> _ACTIVITY_
For the data below, restate word for word only the lines from the line containing "[SevenNet-l3i5 (machine-learned potential)] Ca1" through the line containing "[LDA] Sn1 Te2", both ends included.

> _AVAILABLE DATA_
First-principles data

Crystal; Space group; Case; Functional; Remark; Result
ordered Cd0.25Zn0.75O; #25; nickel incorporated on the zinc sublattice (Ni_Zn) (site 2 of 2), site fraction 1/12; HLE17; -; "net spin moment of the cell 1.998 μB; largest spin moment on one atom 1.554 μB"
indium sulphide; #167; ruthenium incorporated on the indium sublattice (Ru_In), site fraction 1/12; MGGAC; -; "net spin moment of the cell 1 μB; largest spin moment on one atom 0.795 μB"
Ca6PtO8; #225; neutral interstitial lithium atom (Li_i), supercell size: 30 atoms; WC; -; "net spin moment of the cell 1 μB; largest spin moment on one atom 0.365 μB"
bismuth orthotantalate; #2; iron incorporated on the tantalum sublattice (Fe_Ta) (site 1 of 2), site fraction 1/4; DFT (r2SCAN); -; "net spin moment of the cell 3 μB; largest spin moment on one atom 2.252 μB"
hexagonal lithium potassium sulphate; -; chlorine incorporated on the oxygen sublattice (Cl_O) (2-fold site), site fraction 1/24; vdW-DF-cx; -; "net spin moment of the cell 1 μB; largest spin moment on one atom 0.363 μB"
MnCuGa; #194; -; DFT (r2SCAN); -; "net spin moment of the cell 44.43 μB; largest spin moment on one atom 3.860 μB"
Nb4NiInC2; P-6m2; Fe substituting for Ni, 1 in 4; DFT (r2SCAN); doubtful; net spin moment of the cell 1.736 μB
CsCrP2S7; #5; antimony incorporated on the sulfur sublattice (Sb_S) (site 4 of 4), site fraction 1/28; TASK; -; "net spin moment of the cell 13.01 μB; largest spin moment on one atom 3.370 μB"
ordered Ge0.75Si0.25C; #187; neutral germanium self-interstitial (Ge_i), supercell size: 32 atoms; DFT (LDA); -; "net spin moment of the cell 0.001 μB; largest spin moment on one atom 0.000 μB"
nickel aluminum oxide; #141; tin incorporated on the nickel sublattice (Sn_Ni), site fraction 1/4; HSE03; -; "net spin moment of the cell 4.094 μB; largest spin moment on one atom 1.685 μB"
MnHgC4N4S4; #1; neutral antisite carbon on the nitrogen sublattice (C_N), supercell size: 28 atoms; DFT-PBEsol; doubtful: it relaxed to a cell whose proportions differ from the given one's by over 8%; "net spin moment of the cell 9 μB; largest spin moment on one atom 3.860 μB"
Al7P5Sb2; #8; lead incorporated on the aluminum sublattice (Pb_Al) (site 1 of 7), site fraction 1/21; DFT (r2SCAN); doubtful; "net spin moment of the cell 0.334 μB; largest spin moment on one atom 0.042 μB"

---

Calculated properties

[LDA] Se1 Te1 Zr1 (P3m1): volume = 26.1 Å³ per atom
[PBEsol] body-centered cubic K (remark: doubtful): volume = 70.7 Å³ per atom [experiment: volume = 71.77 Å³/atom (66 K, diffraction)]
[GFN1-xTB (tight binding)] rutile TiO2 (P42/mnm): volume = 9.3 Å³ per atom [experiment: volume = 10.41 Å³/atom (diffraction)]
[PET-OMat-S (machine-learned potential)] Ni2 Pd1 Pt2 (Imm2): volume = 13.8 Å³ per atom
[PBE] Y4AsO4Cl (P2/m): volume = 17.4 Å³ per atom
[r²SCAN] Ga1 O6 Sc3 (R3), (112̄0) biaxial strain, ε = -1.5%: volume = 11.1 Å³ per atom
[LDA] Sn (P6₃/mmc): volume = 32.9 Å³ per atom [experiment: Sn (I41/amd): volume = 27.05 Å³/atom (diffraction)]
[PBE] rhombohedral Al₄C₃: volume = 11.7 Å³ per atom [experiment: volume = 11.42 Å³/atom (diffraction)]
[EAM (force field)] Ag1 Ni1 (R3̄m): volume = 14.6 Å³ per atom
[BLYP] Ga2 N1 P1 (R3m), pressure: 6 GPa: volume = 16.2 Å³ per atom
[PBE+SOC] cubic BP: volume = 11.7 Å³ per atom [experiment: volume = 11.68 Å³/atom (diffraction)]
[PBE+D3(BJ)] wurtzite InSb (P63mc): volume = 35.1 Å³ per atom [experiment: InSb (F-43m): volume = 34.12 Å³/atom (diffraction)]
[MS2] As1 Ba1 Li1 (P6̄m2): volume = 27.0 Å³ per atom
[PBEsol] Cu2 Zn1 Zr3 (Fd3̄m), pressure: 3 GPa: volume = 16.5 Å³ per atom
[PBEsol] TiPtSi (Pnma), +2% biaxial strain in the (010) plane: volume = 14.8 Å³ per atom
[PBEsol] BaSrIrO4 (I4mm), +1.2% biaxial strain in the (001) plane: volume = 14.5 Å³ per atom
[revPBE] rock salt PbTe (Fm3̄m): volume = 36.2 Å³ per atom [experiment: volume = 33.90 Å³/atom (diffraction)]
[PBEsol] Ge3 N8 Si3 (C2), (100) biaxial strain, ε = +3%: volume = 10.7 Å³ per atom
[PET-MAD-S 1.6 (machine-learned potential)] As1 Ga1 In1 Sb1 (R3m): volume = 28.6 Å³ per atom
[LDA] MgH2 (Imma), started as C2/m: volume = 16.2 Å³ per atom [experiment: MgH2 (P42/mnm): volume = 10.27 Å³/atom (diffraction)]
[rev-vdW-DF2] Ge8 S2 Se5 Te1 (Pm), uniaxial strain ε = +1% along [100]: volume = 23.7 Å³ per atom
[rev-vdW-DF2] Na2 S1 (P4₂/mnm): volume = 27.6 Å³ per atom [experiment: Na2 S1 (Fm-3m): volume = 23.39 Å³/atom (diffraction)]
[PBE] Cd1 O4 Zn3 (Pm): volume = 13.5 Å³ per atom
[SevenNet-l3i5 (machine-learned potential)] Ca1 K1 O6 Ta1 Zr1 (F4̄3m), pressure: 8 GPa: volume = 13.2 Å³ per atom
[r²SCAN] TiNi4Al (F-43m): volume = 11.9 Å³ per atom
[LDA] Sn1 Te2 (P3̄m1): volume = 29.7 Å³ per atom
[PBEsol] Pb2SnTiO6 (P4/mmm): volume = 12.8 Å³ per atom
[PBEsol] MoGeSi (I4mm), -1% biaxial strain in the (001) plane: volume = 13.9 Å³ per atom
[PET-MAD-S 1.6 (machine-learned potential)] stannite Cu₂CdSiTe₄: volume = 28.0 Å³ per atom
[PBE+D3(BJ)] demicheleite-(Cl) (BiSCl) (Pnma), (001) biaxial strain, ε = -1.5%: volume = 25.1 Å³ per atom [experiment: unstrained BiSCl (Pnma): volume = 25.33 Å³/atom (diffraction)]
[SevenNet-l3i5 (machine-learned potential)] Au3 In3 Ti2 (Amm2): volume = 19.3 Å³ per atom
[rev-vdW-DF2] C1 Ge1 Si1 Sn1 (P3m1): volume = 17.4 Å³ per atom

--

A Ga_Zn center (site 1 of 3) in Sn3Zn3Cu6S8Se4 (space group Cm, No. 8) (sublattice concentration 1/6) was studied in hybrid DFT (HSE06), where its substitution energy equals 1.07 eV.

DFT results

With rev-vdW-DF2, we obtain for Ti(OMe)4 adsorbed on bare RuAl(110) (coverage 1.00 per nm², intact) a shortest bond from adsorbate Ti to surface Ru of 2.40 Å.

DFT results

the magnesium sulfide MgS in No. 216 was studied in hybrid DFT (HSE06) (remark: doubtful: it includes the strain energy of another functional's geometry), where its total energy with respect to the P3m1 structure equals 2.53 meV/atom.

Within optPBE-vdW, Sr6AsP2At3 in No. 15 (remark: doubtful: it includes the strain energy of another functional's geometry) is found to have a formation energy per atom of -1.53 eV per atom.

> _EXERCISE RESPONSE_
[SevenNet-l3i5 (machine-learned potential)] Ca1 K1 O6 Ta1 Zr1 (F4̄3m), pressure: 8 GPa: volume = 13.2 Å³ per atom
[r²SCAN] TiNi4Al (F-43m): volume = 11.9 Å³ per atom
[LDA] Sn1 Te2 (P3̄m1): volume = 29.7 Å³ per atom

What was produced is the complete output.